Among those on the dais were Ayuko Babu, director of the Pan African Film Festival, political commentator Jasmyne Cannick, journalist Erin Aubry Kaplan, and prolific author Gary Phillips.

A prominent activist for the last half-century, Babu pointed to the relevance this almost two-

century-old event has on current events in the United States. He specifically cited the recent police shootings in Baton Rouge, La., and Dallas, Texas, along with the earlier exploits of Black Panther Huey Newton. The saga of Nat Turner has its own history, as Babu brought up thanks to the (successful) efforts of activist/author Louise Meriweather to prevent the transcription of White southerner William Styron’s 1967 novel “The Confessions of Nat Turner” (whose critics decried it as a perpetuation of White America’s fear of the sexual deranged ‘Negro’) into a motion picture.

Cannick, noted for her in-depth critiques of police malfeasance, was stuck by the performance of Roger Guenveur Smith as the “House Negro” Isaiah, suggesting that contemporary Angelenos carry on this tradition of appeasement in the new millennium. Acknowledging the reality that there’s “…never gonna be a ‘Nat Turner Day,’” she maintains that circumstances dictate “win or lose, we’ve got to stand up!”

A columnist and writer whose credits include Essence Magazine, the LA Weekly, Los Angeles Times, Salon, and others, Kaplan praised “The Birth of a Nation” as a departure from extreme Hollywood depictions.

“Either they’re amped up or catatonic,” she said in reference to typical media portrayals of African Americans.

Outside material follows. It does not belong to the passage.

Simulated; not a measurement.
{"molecule": "tBuNHNH2", "what": "The cross section and rate for the ionisation of tert-butylhydrazine by electrons, with its polarisability, in the gas", "formula": "C4H12N2", "smiles": "CC(C)(C)NN", "about": "Each species is calculated as one molecule in vacuum, in its lowest form found. Molecules are chosen to fill series, and some have never been made.", "series": ["The ions of hydrazines, in the gas"], "method": {"structure": "The lowest form found of the neutral, a singlet, from starts that the learned potential OrbMol-v2 proposed. It was relaxed in ωB97X-D3(BJ), in PySCF.", "cross_section": "The binary-encounter-Bethe (BEB) model of Kim and Rudd (Phys. Rev. A 50, 3954), a formula with no fitted constant, on the binding and kinetic energies of Hartree–Fock orbitals from PySCF 2.15.1. Those are in def2-TZVP. The highest level is moved to ωB97M-V's vertical ionisation energy, and the others keep Hartree–Fock's, which are often too deep. The rates depend strongly on those levels, so they're rougher than the peak. It's the total over all the ions that a collision gives, but leaves out excitation followed by autoionisation.", "dipole_and_polarisability": "ωB97M-V without its VV10 term, in PySCF, with all electrons in x2c-TZVPPall and diffuse functions. The polarisability is the electronic part alone, from the dipole in small static fields."}, "checks_against_measurements": ["On 21 measured peak cross sections of main-group molecules (organics, etchants and a few radicals), BEB is off by a mean of 1.41 Å² (15.7%), which passes the limit of 20% that was set beforehand, as do its trends. Its mean signed error is -9.7%, and its largest is 3.71 Å². Its differences between related molecules are 37% off, and 21 of the 22 that are clearly not zero have the right sign.", "The rates, and the cross sections away from the peak, aren't checked.", "On 16 measured polarisabilities (of hydrides, halides, three metallocenes and OsO4), ωB97M-V is off by a mean of 0.31 Å³ (3.6%), which passes the limit of 6% that was set beforehand, as do its trends. Its mean signed error is -2.2%, and its largest is 0.93 Å³. Its differences between related molecules are 11% off, and 23 of the 23 that are clearly not zero have the right sign."], "vertical_ionisation_energy_eV": {"ωB97M-V": 8.93, "PBE0-D3(BJ)": 8.75, "r²SCAN-D4": 8.64, "B2GP-PLYP-D3(BJ)": 8.92, "CCSD(T)": 9.01}, "Hartree–Fock_orbitals_[binding_eV,kinetic_eV,electrons]": [[10.3, 47.1, 2, "moved to the ionisation energy"], [11.0, 46.0, 2], [12.5, 35.8, 2], [12.8, 34.5, 2], [13.7, 35.3, 2], [13.7, 28.6, 2], [14.4, 28.6, 4], [15.6, 28.4, 2], [16.2, 27.1, 2], [17.0, 31.0, 2], [17.9, 34.7, 2], [18.6, 36.1, 2], [20.2, 38.0, 2], [25.1, 35.0, 4], [26.5, 45.7, 2], [29.8, 41.2, 2], [34.5, 48.8, 2], [305.2, 435.9, 8], [423.5, 601.9, 4]], "BEB_cross_section_Å²": {"10 eV": 0.143, "12 eV": 0.505, "15 eV": 1.69, "20 eV": 4.88, "30 eV": 9.93, "50 eV": 14.4, "70 eV": 15.5, "100 eV": 15.2, "200 eV": 12.2, "500 eV": 7.19, "1000 eV": 4.37}, "its_peak": {"eV": 78, "Å²": 15.5}, "BEB_rate_coefficient_for_Maxwellian_electrons_m³_per_s": {"kT = 2 eV": {"value": 3.2e-16, "with_the_methods'_highest_and_lowest_ionisation_energies": [3.1e-16, 3.6e-16]}, "kT = 3 eV": {"value": 2.6e-15, "with_the_methods'_highest_and_lowest_ionisation_energies": [2.5e-15, 2.8e-15]}, "kT = 5 eV": {"value": 1.8e-14, "with_the_methods'_highest_and_lowest_ionisation_energies": [1.8e-14, 1.8e-14]}, "kT = 10 eV": {"value": 9.9e-14, "with_the_methods'_highest_and_lowest_ionisation_energies": [9.8e-14, 1e-13]}}, "in_ωB97M-V": {"dipole_moment_D": 1.59, "mean_polarisability_Å³": 10.6}, "atoms_in_ωB97X-D3(BJ)_Å": "C 0.000 0.000 0.000; C 0.013 -1.514 0.264; C 0.107 -1.789 1.766; C -1.251 -2.157 -0.314; N 1.148 -2.183 -0.406; N 2.402 -1.614 -0.062; H 0.904 0.475 0.410; H -0.047 0.209 -1.083; H -0.874 0.475 0.473; H 1.048 -1.388 2.168; H -0.734 -1.317 2.300; H 0.082 -2.872 1.957; H -1.327 -1.978 -1.401; H -1.241 -3.245 -0.145; H -2.152 -1.736 0.158; H 0.999 -2.147 -1.411; H 3.103 -2.343 -0.101; H 2.676 -0.869 -0.696", "run_times": ["ωB97X-D3(BJ) relaxations of a neutral species, with its vibrations, and its single points in four functionals and with spin–orbit coupling, and its ions at that structure, its Hartree–Fock orbitals and its dipole in small fields, in PySCF (18 atoms): 447 s on 8 vCPUs (AMD EPYC)."]}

Going on, she noted the difficulty (in some circles) of contemporary audiences to fathom the heinous reality of slavery.

“The White people couldn’t have been that bad,” she said echoing the sentiments of a specific segment of the movie-going public.

Echoing Cannick, Kaplan said the movie poses the question of “… are we gonna stand up, or are we gonna lay down?”

A long-time radical activist turned mystery writer with more than a dozen published novels and scores of short stories and comics, Phillips compared one particularly harrowing scene in the film (in which a slave is “weaned off” a hunger strike by having his teeth chiseled out before being force fed) to contemporary practices at the Guantanamo Bay (Cuba) detention camps on detainees in the war on terror.

Recalling his own experiences in getting Hollywood approval for personal projects, he cited James Baldwin’s 1976 memoir “The Devil Finds Work” as an indictment of the difficulties in maintaining artistic integrity in the pursuit of commercial success.

“The thing that gets you in the door is not the thing that goes out the door,” he concluded.

The night’s gathering filled the confines of the independent bookstore, with entertainment insiders producer Preston Holms (“Posse,” “Gridlock’d,” and “The Birth of A Nation”) and John Singleton (“Boyz n the Hood,” “Poetic Justice,” and “Rosewood”) in attendance.

“’Nat’ raises questions about what you’re doin’ with your life,” Babu suggested. Judging by the lively exchange among those in the audience, all are in agreement.